TASK PROMPT. Output the full listing below exactly.

COLLECTED MATERIAL.
■ ■ ■ ■ ■ ■ ■

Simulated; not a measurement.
{"formula": "Sr2Cu2SeSF2", "space_group": "P4mm", "property": "elastic stiffness", "method": {"name": "r²SCAN, from the stresses under strains of about 1% with the atoms relaxed, at 0 K", "program": "dft", "known_error": "In our tests of r²SCAN on semiconductors and insulators without moments, the bulk modulus was typically 6% from the measured one (167 crystals), and the shear modulus 4%, mostly too high (57)."}, "notes": ["The constants are the independent ones, in Voigt's notation, with x along a and y in the plane of a and b.", "The first three moduli are a polycrystal's, as Hill's means of Reuss's and Voigt's bounds, and they give the sound speeds and the Debye temperature. The hydrostatic bulk modulus is a single crystal's, in the limit of zero pressure. The minimum conductivity is Cahill's estimate of what vibrations alone would carry in the same solid fully disordered, at high temperature, and isn't the crystal's.", "An elastically stable crystal can still have unstable vibrations.", "The remaining notes are on the crystal's structure and ground state.", "r²SCAN puts Cu's and Ag's filled d levels too high, so such a compound's gap is typically 0.6 to 1.1 eV too narrow, and can close."], "values": {"bulk_modulus_GPa": 69.9, "shear_modulus_GPa": 33.9, "young_modulus_GPa": 87.5, "poisson_ratio": 0.29, "elastically_stable": true, "elastic_constants_GPa": {"C11": 136, "C12": 31.1, "C13": 50.9, "C33": 94.2, "C44": 37.2, "C66": 24.1}, "density_g_per_cm3": 5.36, "hydrostatic_bulk_modulus_GPa": 69.6, "bulk_modulus_bounds_GPa": [69.6, 70.3], "shear_modulus_bounds_GPa": [32.4, 35.3], "universal_anisotropy_index": 0.45, "bulk_over_shear_modulus": 2.07, "young_moduli_along_x_y_z_GPa": [109, 109, 63.2], "linear_compressibilities_along_x_y_z_per_TPa": [4.09, 4.09, 6.2], "longitudinal_sound_speed_km_per_s": 4.63, "transverse_sound_speed_km_per_s": 2.51, "mean_sound_speed_km_per_s": 2.8, "debye_temperature_K": 322, "minimum_lattice_thermal_conductivity_W_per_m_K": 0.8}, "structure": {"cell": {"a": 3.991, "c": 8.773}, "sites": [["Sr", "1a", 0, 0, 0], ["Sr", "1b", 0.5, 0.5, 0.3293], ["Cu", "2c", 0.5, 0, 0.6815], ["Se", "1a", 0, 0, 0.5036], ["S", "1b", 0.5, 0.5, 0.8316], ["F", "2c", 0.5, 0, 0.164]], "relaxed_in": "r²SCAN", "starting_structure": "a calculated one from the Open Quantum Materials Database"}, "ground_state": {"method": "r²SCAN", "program": "dft", "energy_above_hull_meV_per_atom": 2, "magnetic_order": "none"}, "run_times": {"this_property": ["r²SCAN relaxation in a fixed cell for the elastic constants (8 atoms, 128 k-points, 5 steps): 17 s on 16 vCPUs (AMD EPYC).", "r²SCAN relaxation in a fixed cell for the elastic constants, 4 runs (8 atoms, 128 k-points): from 23 s (3 steps) to 49 s (5 steps) on 4 vCPUs (AMD EPYC), summing to 2.6 min.", "Together these used 15 vCPU-minutes."]}}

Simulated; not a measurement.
{"formula": "ScAl3", "space_group": "R-3m", "property": "surface energy and work function", "of": {"face": "(0 1 -1 2)", "terminations": ["2 Al, with ScAl at 0.21 Å beneath it as cut", "Al, with Sc at 0.08 Å beneath it as cut"]}, "method": {"name": "r²SCAN on a slab", "program": "dft", "known_error": "In our r²SCAN tests, work functions were 0.2 eV too low on average and up to 0.7 (37 faces of 16 crystals), and five elements' mean surface energies within 21% of measurement; compounds' are untested."}, "notes": ["The surface stress is rough: in our test on one face of a metal, it went from 0.8 to 1.9 N/m with the mesh and the thickness.", "The cut breaks 22.1 Al–Al (2.76 to 3.08 Å) and 22.1 Sc–Al (2.87 to 2.92 Å) bonds per nm², for the two new faces together.", "The slab's two sides differ, so its energy and stress are their means, and any pair of numbers is in the order of the terminations.", "The slab is bare and stoichiometric. A learned potential (PET-OMat) chose its cut and starting positions, from which r²SCAN relaxed it, with its middle held. A reconstruction may have been missed, and no other thickness was tried."], "values": {"mean_surface_energy_J_per_m2": 1.33, "work_function_eV": [4.3, 4.19], "mean_tensile_surface_stress_averaged_over_directions_N_per_m": 1.8, "outer_atoms_move_out_from_slab_middle_A": [{"Al": 0.08}, {"Al": 0.04}]}, "structure": {"cell": {"a": 5.84, "c": 20.875}, "sites": [["Sc", "3a", 0, 0, 0], ["Sc", "6c", 0, 0, 0.222], ["Al", "9e", 0.5, 0, 0], ["Al", "18h", 0.1576, 0.8424, 0.5555]], "relaxed_in": "r²SCAN", "starting_structure": "a calculated one from the Alexandria database", "slab": {"atoms": 36, "thickness_A": 13.7, "surface_cell": {"a": 5.84, "b": 7.73, "gamma": 90.0}}}, "ground_state": {"method": "r²SCAN", "program": "dft", "energy_above_hull_meV_per_atom": 26, "magnetic_order": "none"}, "notes_on_the_results": {"notes": ["The remaining notes are on the crystal's structure and ground state.", "The crystal lies 26 meV per atom above another structure of this formula, one from the Materials Project in space group Pm-3m."]}, "run_times": {"this_property": ["The learned potential PET-OMat, first guess at the structure, which DFT may not use (12 atoms): 6 s on 4 vCPUs (AMD EPYC).", "The learned potential PET-OMat, screening and relaxations of candidate slabs, 3 runs (at most 112 atoms): from 53 s (1 face) to 3.2 min (13 faces) on 16 vCPUs (Intel Xeon), summing to 5.1 min.", "r²SCAN relaxation in a fixed cell, 4 runs (cell with vacuum): from 10 s (24 atoms, 49 k-points, 4 steps) to 52 s (72 atoms, 21 k-points, 5 steps) on 16 vCPUs (AMD EPYC), summing to 2.5 min.", "r²SCAN single point, 8 runs: from 8 s (12 atoms, 10×10×10 k-mesh) to 67 s (72 atoms, 40 k-points, cell with vacuum) on 16 vCPUs (AMD EPYC), summing to 4.7 min.", "Together these used 3.3 vCPU-hours.", "These runs were for 4 cuts of its faces together."]}}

■ ■ ■ ■ ■ ■ ■

EXERCISE OUTPUT.
Simulated; not a measurement.
{"formula": "Sr2Cu2SeSF2", "space_group": "P4mm", "property": "elastic stiffness", "method": {"name": "r²SCAN, from the stresses under strains of about 1% with the atoms relaxed, at 0 K", "program": "dft", "known_error": "In our tests of r²SCAN on semiconductors and insulators without moments, the bulk modulus was typically 6% from the measured one (167 crystals), and the shear modulus 4%, mostly too high (57)."}, "notes": ["The constants are the independent ones, in Voigt's notation, with x along a and y in the plane of a and b.", "The first three moduli are a polycrystal's, as Hill's means of Reuss's and Voigt's bounds, and they give the sound speeds and the Debye temperature. The hydrostatic bulk modulus is a single crystal's, in the limit of zero pressure. The minimum conductivity is Cahill's estimate of what vibrations alone would carry in the same solid fully disordered, at high temperature, and isn't the crystal's.", "An elastically stable crystal can still have unstable vibrations.", "The remaining notes are on the crystal's structure and ground state.", "r²SCAN puts Cu's and Ag's filled d levels too high, so such a compound's gap is typically 0.6 to 1.1 eV too narrow, and can close."], "values": {"bulk_modulus_GPa": 69.9, "shear_modulus_GPa": 33.9, "young_modulus_GPa": 87.5, "poisson_ratio": 0.29, "elastically_stable": true, "elastic_constants_GPa": {"C11": 136, "C12": 31.1, "C13": 50.9, "C33": 94.2, "C44": 37.2, "C66": 24.1}, "density_g_per_cm3": 5.36, "hydrostatic_bulk_modulus_GPa": 69.6, "bulk_modulus_bounds_GPa": [69.6, 70.3], "shear_modulus_bounds_GPa": [32.4, 35.3], "universal_anisotropy_index": 0.45, "bulk_over_shear_modulus": 2.07, "young_moduli_along_x_y_z_GPa": [109, 109, 63.2], "linear_compressibilities_along_x_y_z_per_TPa": [4.09, 4.09, 6.2], "longitudinal_sound_speed_km_per_s": 4.63, "transverse_sound_speed_km_per_s": 2.51, "mean_sound_speed_km_per_s": 2.8, "debye_temperature_K": 322, "minimum_lattice_thermal_conductivity_W_per_m_K": 0.8}, "structure": {"cell": {"a": 3.991, "c": 8.773}, "sites": [["Sr", "1a", 0, 0, 0], ["Sr", "1b", 0.5, 0.5, 0.3293], ["Cu", "2c", 0.5, 0, 0.6815], ["Se", "1a", 0, 0, 0.5036], ["S", "1b", 0.5, 0.5, 0.8316], ["F", "2c", 0.5, 0, 0.164]], "relaxed_in": "r²SCAN", "starting_structure": "a calculated one from the Open Quantum Materials Database"}, "ground_state": {"method": "r²SCAN", "program": "dft", "energy_above_hull_meV_per_atom": 2, "magnetic_order": "none"}, "run_times": {"this_property": ["r²SCAN relaxation in a fixed cell for the elastic constants (8 atoms, 128 k-points, 5 steps): 17 s on 16 vCPUs (AMD EPYC).", "r²SCAN relaxation in a fixed cell for the elastic constants, 4 runs (8 atoms, 128 k-points): from 23 s (3 steps) to 49 s (5 steps) on 4 vCPUs (AMD EPYC), summing to 2.6 min.", "Together these used 15 vCPU-minutes."]}}

Simulated; not a measurement.
{"formula": "ScAl3", "space_group": "R-3m", "property": "surface energy and work function", "of": {"face": "(0 1 -1 2)", "terminations": ["2 Al, with ScAl at 0.21 Å beneath it as cut", "Al, with Sc at 0.08 Å beneath it as cut"]}, "method": {"name": "r²SCAN on a slab", "program": "dft", "known_error": "In our r²SCAN tests, work functions were 0.2 eV too low on average and up to 0.7 (37 faces of 16 crystals), and five elements' mean surface energies within 21% of measurement; compounds' are untested."}, "notes": ["The surface stress is rough: in our test on one face of a metal, it went from 0.8 to 1.9 N/m with the mesh and the thickness.", "The cut breaks 22.1 Al–Al (2.76 to 3.08 Å) and 22.1 Sc–Al (2.87 to 2.92 Å) bonds per nm², for the two new faces together.", "The slab's two sides differ, so its energy and stress are their means, and any pair of numbers is in the order of the terminations.", "The slab is bare and stoichiometric. A learned potential (PET-OMat) chose its cut and starting positions, from which r²SCAN relaxed it, with its middle held. A reconstruction may have been missed, and no other thickness was tried."], "values": {"mean_surface_energy_J_per_m2": 1.33, "work_function_eV": [4.3, 4.19], "mean_tensile_surface_stress_averaged_over_directions_N_per_m": 1.8, "outer_atoms_move_out_from_slab_middle_A": [{"Al": 0.08}, {"Al": 0.04}]}, "structure": {"cell": {"a": 5.84, "c": 20.875}, "sites": [["Sc", "3a", 0, 0, 0], ["Sc", "6c", 0, 0, 0.222], ["Al", "9e", 0.5, 0, 0], ["Al", "18h", 0.1576, 0.8424, 0.5555]], "relaxed_in": "r²SCAN", "starting_structure": "a calculated one from the Alexandria database", "slab": {"atoms": 36, "thickness_A": 13.7, "surface_cell": {"a": 5.84, "b": 7.73, "gamma": 90.0}}}, "ground_state": {"method": "r²SCAN", "program": "dft", "energy_above_hull_meV_per_atom": 26, "magnetic_order": "none"}, "notes_on_the_results": {"notes": ["The remaining notes are on the crystal's structure and ground state.", "The crystal lies 26 meV per atom above another structure of this formula, one from the Materials Project in space group Pm-3m."]}, "run_times": {"this_property": ["The learned potential PET-OMat, first guess at the structure, which DFT may not use (12 atoms): 6 s on 4 vCPUs (AMD EPYC).", "The learned potential PET-OMat, screening and relaxations of candidate slabs, 3 runs (at most 112 atoms): from 53 s (1 face) to 3.2 min (13 faces) on 16 vCPUs (Intel Xeon), summing to 5.1 min.", "r²SCAN relaxation in a fixed cell, 4 runs (cell with vacuum): from 10 s (24 atoms, 49 k-points, 4 steps) to 52 s (72 atoms, 21 k-points, 5 steps) on 16 vCPUs (AMD EPYC), summing to 2.5 min.", "r²SCAN single point, 8 runs: from 8 s (12 atoms, 10×10×10 k-mesh) to 67 s (72 atoms, 40 k-points, cell with vacuum) on 16 vCPUs (AMD EPYC), summing to 4.7 min.", "Together these used 3.3 vCPU-hours.", "These runs were for 4 cuts of its faces together."]}}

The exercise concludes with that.